Today we’re thrilled to share our first installment of the 2023 festival program featuring exceptional productions coming to the stage from June 7 th to June 18 th , 2023 . With two world premieres, a new vision for a seldom seen opera, a rare revival of a seminal dance work and a hit from the touring circuit, June’s upcoming festival will feature an appreciable collection of theatre, dance, and opera.
We are partnering with thirteen local arts organizations to bring five ambitious works to the 2023 festival. We want to offer Toronto’s loyal performing arts audience an early taste of what’s to come in June so they can start planning now. Next year’s festival is a testament to collaboration and communities, through stories which will inspire us all to keep working together to make our city, this land, and the world, a better more generous place to live for everyone.”
Naomi Campbell, Luminato Festival Toronto Artistic Director
Arts and culture lovers will enjoy works that travel through time, reclaim space, and open conversations. Intrigued? Read on to learn what Luminato 2023 has in store.
Originally written by Scott Joplin in 1911,
Treemonisha
tells the story of
a young Black woman who leads her community into the revolutionary future. Fusing European classical music with ragtime, folk, and gospel, Treemonisha
is one of the few immediate post-slavery era pieces written by a Black person who actually lived through it.
In Inuktitut, Aalaapi
means “Choosing silence to hear something beautiful.” Immerse yourself in a theatrical performance which combines the sounds of the North – creaking snow, whistling winds, and voices in Inuktitut, French and English – with radio documentary, to reveal the daily lives of women in Northern Quebec.
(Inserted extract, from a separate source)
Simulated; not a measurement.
{"material": "amorphous SiO₂/largely crystalline HfO₂ with an oxide layer of Al, at 10.9×10¹⁴ cations/cm²", "family": "thinner and thicker dipole layers between amorphous silica and largely crystalline hafnia", "design": {"dopant": "Al", "codopant": null, "share": 50, "cations": 12}, "added_cations_1e14_per_cm2": {"Al": 10.88}, "method": "Learned potentials made this structure. NEP89 quenched the two films, and PET-MAD relaxed them, and then, with every mass set to 25 u, melted the middle of the stack at 5000 K, held it at 3200 K for 4.5 ps, cooled it to 1400 K in 9 ps and then to 100 K, and relaxed it. r²SCAN at 500 eV (PAW, Γ point, dipole correction) then relaxed it for up to 12 steps, towards 0.12 eV/Å. Atoms tagged 0 stayed where the potentials put them, and those tagged 2 moved as one body. The undoped stacks' and crystalline oxides' values were calculated beforehand in the DFT code, with the same PAW files. A threshold shift is the vacuum step of a blank, which is the same stack with a layer of HfO₂, less this stack's. The blank's layer has as many cations as this one. What HSE06 adds to the blank is taken from a blank with eight. No cell was tested for whether bonds still join the silica to the hafnia.", "check_against_measurements": "At this dose the method failed its check. With La, Al and Y, mean shifts from the blank were 0.37 V off, where predicting no shift gives 0.29, though the three came out in the measured order. From the stack with no layer, which wasn't the check's zero, they were 0.20 V off. The measured values were interpolated or scaled from other doses, and the other elements and quantities are unchecked at this one. Measured with Al alone, in other stacks: +40 mV for each 10¹⁴/cm² (Suarez-Segovia et al., IEEE Electron Device Letters), and +0.12 V for 0.56 nm of its oxide (Zheng et al., IEEE Transactions on Electron Devices, 2022).", "limits": "There is no silicon channel, gate metal or fixed charge, and the layer was put at the interface by hand. The potentials have no explicit long-range electrostatics. PET-MAD's energies favour large dipoles more than r²SCAN's do, so it probably exaggerates differences between layers. The slab's free faces can set its gap. The melt's height is fixed by an assumed volume for each oxide, which the added thickness mostly repeats.", "note": "This is one small glass. Its step scatters from glass to glass by 0.6 to 1.2 V, depending on the layer, so only the mean of many is a prediction. A state's shares are as the DFT code divides it among the atoms, and another division would give other shares.", "zero_of_the_shifts": "The blank only adds HfO₂ to HfO₂, which should shift nothing, yet its vacuum step lies 0.41 ± 0.05 V from that of the stack with no layer, for an unknown cause. So the zero of these shifts is unsure by about that much, and those from the blank were mostly more negative than the measured ones.", "threshold_shift_of_all_cells_V": {"mean": 0.295, "standard_error": 0.088, "cells": 125, "mean_from_the_stack_with_no_layer": 0.718}, "r2SCAN": {"vacuum_step_hafnia_less_silica_eV": -2.153, "slab_gap_eV": 3.978, "highest_filled_state_shares": {"O": 0.95, "Si": 0.01, "Hf": 0.02, "Al": 0.02}, "lowest_empty_state_shares": {"O": 0.44, "Si": 0.0, "Hf": 0.56, "Al": 0.0}, "threshold_shift_V": 1.056, "largest_force_left_eV_per_angstrom": 0.064, "dopants": {"Al": {"effective_coordination_number": 4.07, "oxygen_bond_angstrom": 1.789, "share_of_its_oxygens_on_Si": 0.45, "share_of_its_oxygens_on_Hf": 0.62}}, "Si_O_Si_bridges": 38, "oxygens_on_one_Si": 20, "O_O_bonds": 0}, "structure_from_the_learned_potentials": {"cell_angstrom": [10.5, 10.5, 30.0], "elements": "O O Si O Si Si Si O O O O Si O O O O O O O Si O Si O Si O Si Si O O Si O Si O O O O O Si O O Si O Si Si O O Si O O O O Si Si O O O Si O Si O O O O O O O O Si O Si Si O O O O O Hf O O Hf Hf Hf O O Hf O O O O O Hf O O Hf Hf Hf Hf O O O O O Hf O Hf O O O Hf O O O O O O O Hf Hf Hf Hf Hf O Hf Hf O O O O O O Hf O O Hf O O O Hf O O Hf O O O O O O O O Al O O Al O Al O O Al O O Al O Al Al Al O O Al O O Al Al Al O", "tags": "101011100100100101101010100100100100001110111010000001001110011101100010112121111111211222211212121111211221211222221111112121111111211112211111111111111111111111111111111111", "positions_angstrom": [[3.664, 1.348, 10.068], [4.858, 1.587, 7.694], [4.778, 6.551, 9.552], [4.294, 5.002, 6.772], [0.098, 4.67, 11.842], [4.623, 1.256, 11.382], [0.67, 7.497, 11.413], [9.667, 4.363, 6.176], [8.791, 8.791, 8.32], [5.064, 2.842, 11.828], [9.619, 6.216, 7.84], [8.195, 3.984, 6.797], [3.842, 5.381, 10.161], [8.882, 0.385, 5.225], [7.023, 5.058, 6.441], [9.858, 4.271, 10.457], [2.601, 3.229, 5.96], [3.689, 0.739, 12.595], [6.483, 4.554, 12.861], [2.325, 1.642, 6.061], [10.464, 6.271, 12.204], [7.65, 1.052, 6.071], [10.244, 7.679, 10.136], [9.894, 7.629, 8.576], [4.191, 3.063, 14.333], [5.708, 5.776, 7.029], [1.197, 8.036, 6.3], [0.809, 8.79, 12.397], [0.794, 8.129, 7.898], [0.125, 5.529, 6.746], [5.544, 7.087, 10.881], [8.999, 10.402, 8.326], [2.305, 1.253, 7.664], [3.585, 5.653, 12.798], [0.942, 1.291, 5.319], [7.701, 0.554, 7.623], [5.988, 5.991, 8.616], [3.509, 1.893, 8.571], [6.014, 0.512, 11.081], [7.514, 7.048, 12.794], [2.8, 5.6, 11.364], [0.524, 9.231, 5.448], [0.968, 8.536, 14.005], [5.714, 9.251, 15.086], [1.352, 2.106, 14.119], [8.339, 3.732, 8.394], [4.502, 3.033, 15.941], [3.242, 3.494, 8.581], [4.696, 9.592, 7.137], [5.389, 7.23, 6.367], [7.774, 2.646, 6.018], [4.857, 0.524, 6.436], [4.173, 8.086, 7.045], [7.91, 5.897, 10.345], [3.883, 7.493, 8.538], [3.593, 0.827, 5.452], [8.357, 4.382, 9.886], [5.055, 9.274, 16.56], [7.159, 7.119, 11.11], [1.544, 5.079, 7.406], [6.196, 0.616, 5.538], [7.325, 3.379, 10.6], [7.467, 2.17, 12.94], [7.634, 8.541, 10.677], [0.556, 6.672, 5.68], [8.861, 0.356, 9.874], [1.687, 4.444, 11.484], [10.387, 0.167, 5.805], [2.803, 8.039, 6.184], [2.924, 4.26, 7.176], [6.683, 3.149, 12.024], [10.269, 0.291, 7.416], [3.048, 4.502, 20.269], [8.504, 1.076, 21.972], [6.089, 4.476, 22.951], [0.543, 4.533, 20.782], [1.814, 6.222, 23.928], [5.065, 6.223, 21.278], [2.495, 2.789, 18.518], [1.48, 6.232, 20.172], [8.873, 7.874, 16.441], [1.679, 6.186, 16.371], [9.712, 3.326, 15.911], [8.49, 7.859, 21.935], [9.499, 0.973, 23.706], [7.467, 2.731, 20.254], [8.26, 4.278, 18.068], [6.087, 0.975, 22.958], [8.285, 2.723, 24.052], [3.144, 7.974, 23.889], [6.977, 6.228, 22.333], [1.633, 8.165, 17.246], [2.2, 5.691, 18.307], [1.814, 9.719, 23.932], [4.032, 7.995, 22.001], [6.978, 2.724, 22.333], [1.591, 2.849, 20.283], [8.283, 6.218, 24.048], [7.422, 5.981, 20.307], [5.271, 7.296, 18.614], [2.509, 0.979, 20.485], [9.949, 6.267, 19.504], [9.501, 4.474, 23.693], [4.763, 8.414, 14.083], [6.472, 2.81, 18.314], [3.14, 0.971, 23.879], [0.062, 2.716, 22.99], [5.241, 5.755, 14.532], [6.977, 9.725, 22.336], [8.49, 4.428, 21.962], [4.998, 2.706, 21.537], [8.283, 9.719, 24.059], [0.062, 6.221, 22.992], [0.061, 9.719, 23.001], [6.087, 7.975, 22.96], [0.774, 4.469, 24.766], [4.065, 4.451, 22.066], [4.042, 0.974, 22.038], [3.844, 8.211, 17.706], [9.075, 4.499, 19.961], [9.56, 1.338, 16.602], [4.957, 1.642, 18.599], [9.499, 7.974, 23.702], [9.156, 8.18, 19.966], [3.142, 4.475, 23.878], [2.591, 6.29, 22.054], [1.0, 1.03, 16.896], [2.557, 9.586, 22.054], [10.144, 2.486, 19.721], [3.609, 6.907, 16.195], [2.853, 1.048, 14.34], [5.002, 9.744, 21.478], [0.774, 0.974, 24.775], [8.762, 0.967, 19.909], [0.625, 8.03, 20.684], [7.299, 8.53, 15.08], [8.808, 0.807, 14.978], [1.813, 2.72, 23.926], [0.773, 7.968, 24.773], [7.705, 9.737, 20.411], [1.786, 9.607, 20.07], [2.772, 10.117, 18.209], [8.229, 7.957, 18.232], [2.586, 2.809, 22.118], [1.961, 7.304, 14.354], [10.258, 10.074, 19.617], [8.059, 10.013, 12.728], [3.692, 1.565, 16.201], [3.762, 4.196, 16.731], [0.4, 3.501, 14.536], [1.431, 4.731, 15.156], [9.873, 8.221, 14.394], [3.489, 4.349, 18.466], [10.022, 3.898, 13.093], [8.963, 4.826, 16.523], [5.312, 4.467, 18.914], [10.104, 6.242, 16.705], [8.312, 8.511, 13.546], [1.623, 9.817, 14.855], [3.068, 7.994, 19.977], [7.621, 10.252, 10.973], [5.972, 0.238, 14.54], [3.34, 1.303, 17.97], [6.925, 5.847, 14.074], [1.152, 9.786, 16.753], [7.992, 5.841, 15.433], [2.176, 7.06, 11.048], [3.865, 6.95, 14.402], [9.87, 9.577, 16.748], [6.065, 2.973, 16.341], [4.724, 4.437, 13.394], [5.831, 6.02, 19.554], [7.5, 0.771, 13.888], [8.083, 1.357, 18.033]]}, "structure_after_r2SCAN": {"cell_angstrom": [10.5, 10.5, 30.0], "elements": "O O Si O Si Si Si O O O O Si O O O O O O O Si O Si O Si O Si Si O O Si O Si O O O O O Si O O Si O Si Si O O Si O O O O Si Si O O O Si O Si O O O O O O O O Si O Si Si O O O O O Hf O O Hf Hf Hf O O Hf O O O O O Hf O O Hf Hf Hf Hf O O O O O Hf O Hf O O O Hf O O O O O O O Hf Hf Hf Hf Hf O Hf Hf O O O O O O Hf O O Hf O O O Hf O O Hf O O O O O O O O Al O O Al O Al O O Al O O Al O Al Al Al O O Al O O Al Al Al O", "tags": "101011100100100101101010100100100100001110111010000001001110011101100010112121111111211222211212121111211221211222221111112121111111211112211111111111111111111111111111111111", "positions_angstrom": [[3.672, 1.305, 10.055], [4.858, 1.587, 7.694], [4.768, 6.533, 9.55], [4.294, 5.002, 6.772], [0.116, 4.498, 11.839], [4.612, 1.103, 11.367], [0.652, 7.347, 11.422], [9.667, 4.363, 6.176], [8.791, 8.791, 8.32], [5.069, 2.672, 11.871], [9.619, 6.216, 7.84], [8.195, 3.984, 6.797], [3.857, 5.334, 10.142], [8.882, 0.385, 5.225], [7.023, 5.058, 6.441], [9.829, 4.095, 10.487], [2.601, 3.229, 5.96], [3.667, 0.552, 12.563], [6.5, 4.344, 12.895], [2.325, 1.642, 6.061], [10.43, 6.101, 12.17], [7.65, 1.052, 6.071], [10.265, 7.615, 10.136], [9.894, 7.629, 8.576], [4.214, 2.802, 14.361], [5.708, 5.776, 7.029], [1.197, 8.036, 6.3], [0.78, 8.605, 12.453], [0.794, 8.129, 7.898], [0.125, 5.529, 6.746], [5.521, 7.043, 10.9], [8.999, 10.402, 8.326], [2.305, 1.253, 7.664], [3.59, 5.424, 12.797], [0.942, 1.291, 5.319], [7.701, 0.554, 7.623], [5.988, 5.991, 8.616], [3.509, 1.893, 8.571], [5.996, 0.341, 11.074], [7.457, 6.878, 12.832], [2.814, 5.463, 11.356], [0.524, 9.231, 5.448], [0.94, 8.286, 14.044], [5.684, 8.998, 15.14], [1.358, 1.826, 14.152], [8.339, 3.732, 8.394], [4.523, 2.736, 15.965], [3.242, 3.494, 8.581], [4.696, 9.592, 7.137], [5.389, 7.23, 6.367], [7.774, 2.646, 6.018], [4.857, 0.524, 6.436], [4.173, 8.086, 7.045], [7.848, 5.722, 10.423], [3.883, 7.493, 8.538], [3.593, 0.827, 5.452], [8.333, 4.24, 9.925], [5.062, 8.993, 16.631], [7.134, 6.984, 11.144], [1.544, 5.079, 7.406], [6.196, 0.616, 5.538], [7.328, 3.185, 10.612], [7.456, 1.953, 12.971], [7.681, 8.376, 10.686], [0.556, 6.672, 5.68], [8.833, 0.289, 9.896], [1.695, 4.307, 11.431], [10.387, 0.167, 5.805], [2.803, 8.039, 6.184], [2.924, 4.26, 7.176], [6.702, 2.952, 12.044], [10.269, 0.291, 7.416], [3.048, 4.161, 20.309], [8.502, 0.723, 22.018], [6.085, 4.116, 22.995], [0.554, 4.172, 20.826], [1.81, 5.862, 23.972], [5.063, 5.872, 21.314], [2.54, 2.439, 18.568], [1.48, 5.878, 20.222], [8.838, 7.593, 16.474], [1.649, 5.903, 16.422], [9.729, 3.046, 15.922], [8.488, 7.494, 21.981], [9.495, 0.614, 23.75], [7.463, 2.379, 20.299], [8.292, 3.955, 18.102], [6.083, 0.615, 23.002], [8.281, 2.363, 24.096], [3.139, 7.614, 23.933], [6.973, 5.868, 22.377], [1.614, 7.879, 17.338], [2.194, 5.353, 18.341], [1.81, 9.359, 23.975], [4.022, 7.64, 22.047], [6.973, 2.365, 22.377], [1.611, 2.489, 20.32], [8.279, 5.858, 24.092], [7.413, 5.609, 20.354], [5.262, 6.91, 18.622], [2.504, 0.621, 20.545], [9.954, 5.916, 19.577], [9.497, 4.114, 23.737], [4.706, 8.18, 14.149], [6.485, 2.46, 18.345], [3.135, 0.612, 23.923], [0.058, 2.356, 23.033], [5.212, 5.503, 14.558], [6.973, 9.366, 22.38], [8.494, 4.07, 22.008], [4.993, 2.345, 21.589], [8.278, 9.36, 24.103], [0.057, 5.861, 23.036], [0.057, 9.36, 23.045], [6.082, 7.616, 23.004], [0.77, 4.109, 24.81], [4.062, 4.095, 22.112], [4.037, 0.615, 22.09], [3.853, 7.892, 17.754], [9.091, 4.139, 20.009], [9.56, 1.045, 16.621], [4.995, 1.274, 18.627], [9.495, 7.614, 23.745], [9.175, 7.834, 20.022], [3.137, 4.116, 23.922], [2.591, 5.933, 22.103], [0.991, 0.735, 16.947], [2.55, 9.226, 22.101], [10.155, 2.117, 19.8], [3.576, 6.631, 16.226], [2.87, 0.786, 14.338], [5.0, 9.388, 21.53], [0.77, 0.614, 24.819], [8.766, 0.614, 19.948], [0.642, 7.68, 20.735], [7.261, 8.278, 15.125], [8.746, 0.528, 15.021], [1.809, 2.361, 23.97], [0.769, 7.608, 24.817], [7.706, 9.385, 20.47], [1.792, 9.257, 20.094], [2.787, 9.811, 18.252], [8.259, 7.632, 18.284], [2.586, 2.459, 22.166], [1.917, 7.035, 14.382], [10.258, 9.725, 19.671], [8.011, 9.801, 12.754], [3.705, 1.272, 16.216], [3.794, 3.881, 16.785], [0.433, 3.245, 14.558], [1.483, 4.437, 15.214], [9.843, 7.974, 14.425], [3.494, 4.018, 18.504], [10.105, 3.715, 13.113], [8.948, 4.534, 16.542], [5.313, 4.098, 18.978], [10.079, 5.957, 16.728], [8.285, 8.312, 13.592], [1.624, 9.542, 14.903], [3.082, 7.656, 20.013], [7.623, 10.094, 10.979], [5.931, -0.013, 14.584], [3.383, 0.971, 17.979], [6.895, 5.637, 14.101], [1.143, 9.494, 16.793], [7.961, 5.558, 15.463], [2.173, 6.925, 11.108], [3.828, 6.691, 14.432], [9.857, 9.286, 16.772], [6.086, 2.659, 16.376], [4.72, 4.183, 13.393], [5.828, 5.658, 19.591], [7.45, 0.547, 13.915], [8.107, 1.036, 18.076]]}, "run_times": ["melt and quench of 2 cells with the learned potential PET-MAD, 64 runs (174 atoms): 3,056 to 6,190 s each on 4 vCPUs (AMD EPYC).", "r²SCAN relaxation, 128 runs (174 atoms): 103 to 1,002 s each on 16 vCPUs (AMD EPYC, Intel Xeon).", "HSE06 single point, 4 runs (174 atoms): 357 to 930 s each on 16 vCPUs (AMD EPYC, Intel Xeon)."]}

Drawing on radio’s central role in the North, Aalaapi
steps into the world of two friends, Nancy and Ulivia, sharing a cabin in a small village in Nunavik. As images scroll across the cabin, an intimate portrait of young women in Northern communities, depicted through speech, sound and silences, reveals the richness of their history and the power of their future.
Aalaapi
is an invitation to listen deeply.
An operatic celebration of Chinese tradition with a Canadian backdrop. Time-travel to ancient China with Xiao Lian, a contemporary Chinese-Canadian woman yearning for independence and bound by love, who discovers the rich history of dragon boating. From the creators of Tapestry Opera’s smash-hit Iron Road composer Chan Ka Nin and award-winning playwright and librettist Mark Brownell.
Written by Ian Kamau and his father Roger McTair, Loss
is a live-art, multi-media performance that explores the trauma of loss in Afro-Caribbean communities. This intergenerational family story begins with Ian’s own winter of depression and slowly unravels the mystery surrounding the death of Ian’s paternal grandmother Nora Elutha Rogers. Featuring live music, video, and storytelling in an immersive and intimate experience, Loss
is a healing ritual shared with the audience.
Nuit is legendary Canadian choreographer Jean-Pierre Perrault’s seminal work exploring the individual within the collective through fiery, demanding contemporary dance. During the harsh night, eight performers grapple with the hurly-burly of everyday life, pushing themselves to the limit where tensions emerge and a troubling, subterranean vulnerability is expressed.
In Nuit
dance becomes a “sculptural material endowed with mobility”, which makes this a major work, not only in Perreault’s legacy but in the history of Canadian choreography.